The duties and responsibilities of directors follow from applicable corporate laws, as well as those duties and responsibilities generally agreed and approved by the Board of Directors. The intent is that the duties and responsibilities guide the Board in complying with all applicable Canadian legal and regulatory requirements.
Directors are accountable to the shareholders of Bankers Petroleum Ltd. (the "Company").
The Board of Directors shall further the objectives of the Company by directing, supervising and otherwise reviewing and approving the stewardship of the Company.
All material transactions must be reviewed and approved by the Board prior to implementation. Any responsibility that is not delegated to senior management or a Board committee remains with the full Board. One of the Board's responsibilities is to review and, if thought fit, to approve opportunities as presented by management and to provide guidance to management. The Board relies on management for the preparation of periodic reports, and to provide the support and information necessary to enable the Board to fulfill its obligations effectively.
The Board has the responsibility to participate with management in developing and approving the mission of the business, its objectives and goals, the strategic plans arising therefrom, and monitoring subsequent performance against said plans. Strategic issues are reviewed with management and addressed by the full Board at regularly scheduled Board meetings and at meetings specifically called for this purpose.

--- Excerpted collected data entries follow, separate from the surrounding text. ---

Calculated properties

crystal  space group  system  theory  remark  result  measured
InY3O  P63/mmc, #194  -  r2SCAN meta-GGA  -  unit cell dimension a 6.799 Å; c lattice constant 5.569 Å  -
Co3Ni3Cu  P63/m  -  r2SCAN meta-GGA  -  unit cell dimension a 6.568 Å; c lattice constant 4.031 Å  -
AgRuCa2O6  R3, #146  -  r2SCAN meta-GGA  -  unit cell dimension a 5.605 Å; c lattice constant 13.82 Å  -
AuNaC2  P4/mmm, #123  Au-site Zn, 1/16 substitution  r2SCAN meta-GGA  -  unit cell dimension a 3.710 Å; c lattice constant 5.182 Å; average distance from the impurity site to the 2 nearest atoms 1.879 Å; volume change per atom -1.325 %  -
InCu4Gd  F-43m, #216  Gd-site Hf, 1/4 substitution  DFT (PBEsol)  -  unit cell dimension a 7.116 Å; average distance from the impurity site to the 16 nearest atoms 2.931 Å; volume change per atom -1.749 %  -
Zr3C2Si  P63/mmc, #194  -  r2SCAN meta-GGA  -  unit cell dimension a 3.343 Å; c lattice constant 18.86 Å  -
MnFeCoPt  P4mm  Ni substituting for Mn (next to 1 Co, 8 Fe and 5 Mn), 8.33% Ni  DFT (PBEsol)  -  unit cell dimension a 2.732 Å; c lattice constant 19.51 Å; average distance from the impurity site to the 14 nearest atoms 2.575 Å; volume change per atom 0.141 %  -
Pd2HfMg  Fm-3m, #225  Hf-site Mn, 1/8 substitution  r2SCAN meta-GGA  -  unit cell dimension a 6.455 Å; average distance from the impurity site to the 8 nearest atoms 2.809 Å; volume change per atom -0.947 %  -
PtIrFeV  Pmmm, #47  -  r2SCAN meta-GGA  doubtful  unit cell dimension a 3.698 Å; unit cell dimension b 3.822 Å; c lattice constant 3.893 Å  -
SnYb2  P63/mmc, #194  -  r2SCAN meta-GGA  -  unit cell dimension a 5.279 Å; c lattice constant 6.976 Å  a = 5.371, c = 7.063 Å (diffraction)
MgSc2Pd4Sn  R-3m  -  r2SCAN meta-GGA  -  unit cell dimension a 4.583 Å; c lattice constant 22.62 Å  -
Cr4MnMgSe8  F-43m, #216  -  r2SCAN meta-GGA  -  unit cell dimension a 10.69 Å  -
TlSe-type In0.5Ga0.5Te  -  In-site Zn, Zn doping level: 25%  r2SCAN meta-GGA  doubtful: the cell's symmetry or starting geometry may have kept it from a lower structure  unit cell dimension a 8.332 Å; c lattice constant 6.812 Å; average distance from the impurity site to the 10 nearest atoms 3.470 Å; volume change per atom -4.435 %  -
Tl2TeCl2Br4  C2/m  Pb substituting for Tl, 1 in 8  r2SCAN meta-GGA  -  unit cell dimension a 12.72 Å; unit cell dimension b 7.613 Å; c lattice constant 7.676 Å; average distance from the impurity site to the 11 nearest atoms 3.707 Å; volume change per atom 1.963 %  -
BiAl2SbO8  Cmmm, #65  -  r2SCAN meta-GGA  -  unit cell dimension a 6.376 Å; unit cell dimension b 6.483 Å; c lattice constant 6.193 Å; crystallographic density Dx 6.652 g/cm^3; average nearest-neighbor distance 1.934 Å; minimum interatomic distance 1.900 Å  -
Al6CoRh3Ru2  Fmmm, #69  Al-site Fe (next to 4 Rh and 4 Ru), 1/12 substitution  r2SCAN meta-GGA  -  unit cell dimension a 5.917 Å; unit cell dimension b 5.917 Å; c lattice constant 17.70 Å; average distance from the impurity site to the 8 nearest atoms 2.573 Å; volume change per atom 0.043 %  -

The Board also meets to: plan for the future growth of the Company; identify risks of the Company's business, thus ensuring the implementation of appropriate systems to manage these risks; monitor senior management; and ensure timely disclosure of material transactions through the issuance of news releases and financial statements. The Board reviews financial performance quarterly. Frequency of meetings as well as the nature of agenda items changes depending upon the state of the Company's affairs and in light of opportunities or risks which the Company faces. When necessary and appropriate, issues may be approved and adopted by the Board by way of written resolutions.